Leon Podles, author of The Church Impotent: The Feminization of Christianity, says that in the seven years since the release of his important book, the church has become even more feminized.

In his 1999 work, Podles, a senior editor for “Touchstone” magazine, argues that Western Christianity has become increasingly feminized in recent years, precipitating a mass exodus of men from local congregations.


Podles, who appeared with a panel of fellow Touchstone editors Sept. 14 on the campus of The Southern Baptist Theological Seminary, says men continue to abstain from church attendance and involvement in record numbers.


“It has gotten worse,” he said. “All the polls say that male attendance continues to fall. A lot of it in the Catholic Church was a result of the pedophilia scandal. Men said, ‘I want nothing to do with this nor do I want my sons to have anything to do with this.’ It continues to fall as a greater percent of the clergy in mainline churches are female the churches are more feminized and become more of a women’s club.”
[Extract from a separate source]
{"formula": "ε-cobalt monosilicide", "case": "Cd-for-Co substitution", "xc": "RPBE", "remark": "not checked against measurements", "lowest principal value of the force dipole tensor (positive when it dilates the crystal) [eV]": 15.0, "P2, elastic dipole tensor eigenvalue with P1 ≤ P2 ≤ P3 (positive for expansion) [eV]": 15.0, "largest principal value of the elastic dipole tensor (positive for lattice expansion) [eV]": 19.5}
{"formula": "rutile GeO2", "sg": "P42/mnm", "case": "Y on Ge's site, in its lowest form at each charge", "xc": "DD-r2SCAN", "remark": "the supercell may bias an open shell's anisotropy; not checked against measurements", "lowest eigenvalue of the elastic dipole tensor in charge state +1, with the Fermi level at the VBM (positive for lattice expansion) [eV]": 24.6, "middle eigenvalue of the elastic dipole tensor, charge state +1, EF at the valence band maximum (positive for lattice expansion) [eV]": 30.4, "largest principal value of the elastic dipole tensor in charge state +1 with the Fermi level at the VBM (positive for lattice expansion) [eV]": 39.8}
{"formula": "zinc-blende ZnS", "sg": "F-43m, no. 216", "case": "zinc divacancy, ground-state configuration in each charge state", "xc": "DD-r2SCAN", "remark": "not checked against measurements", "lowest eigenvalue of the elastic dipole tensor in charge state -2, with the Fermi level at the VBM (positive for lattice expansion) [eV]": -9.6, "middle eigenvalue of the elastic dipole tensor, charge state -2, EF at the valence band maximum (positive for lattice expansion) [eV]": -3.0, "largest principal value of the elastic dipole tensor in charge state -2 with the Fermi level at the VBM (positive for lattice expansion) [eV]": -1.9}
{"formula": "InGaZnO4 (IGZO)", "sg": "P2/m, no. 10", "case": "interstitial O, ordered cation distribution, stable (not metastable) configuration for each charge state", "xc": "DFT-r2SCAN", "remark": "not checked against measurements", "lowest principal elastic dipole moment at charge 0 (positive sign: defect expands the lattice) [eV]": 6.7, "median of the three elastic dipole tensor eigenvalues for the defect with charge 0 (positive when the crystal tends to expand) [eV]": 7.7, "elastic dipole tensor, max. principal value (q = 0, > 0 for expansion) [eV]": 17.3}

He estimated that between 80-90 percent of church workers in Roman Catholic congregations are women and said Protestant congregations are largely populated by female workers as well. Podles called on pastors to bring men back into the church because their biblical leadership is desperately needed in local congregations as well as in homes.


“The pastor should think of himself as pastoring the men and then the men are pastoring their families,” he said. “For many good reasons, he (the pastor) should not be the women’s direct spiritual counselor because the husband (often) resents the spiritual influence the pastor has on the wife.


“So he should first of all try to think of himself as the pastor of the men. If they are not there, go out and meet them. Wherever the men are, if they are not in church, go out and find them. If they won’t come to you, go to them.”


Podles bemoaned the eclipse of a vigorous Christianity that views the daily Christian life in the militaristic terms of warfare that Scripture employs. Only a muscular Christianity will be able to contend earnestly in the marketplace of faiths with such a literally militaristic religion as Islam, he said.


“Our Christian culture is feminized and it is not combative and it cannot meet the challenge of Islam,” he said. “I’m not saying we should fight them . . . but in Africa, Islam is violently persecuting Christians and our country does nothing about it. Islam has bloody borders all around it and Christians in general don’t care about the sufferings of their compatriots.


“We have lost both in the visible realm and in our internal lives the sense that life is a battle, that it is a warfare, and that military virtues are a necessity . . . [the Christian has to] have enormous courage, he’s got to have enormous resistance of the powers of evil and temptation, but the masculine virtues continue to evaporate from almost all modern Christian churches. I really see no recovery. Perhaps the challenge of Islam and the prospect of martyrdom will strengthen our backbones.”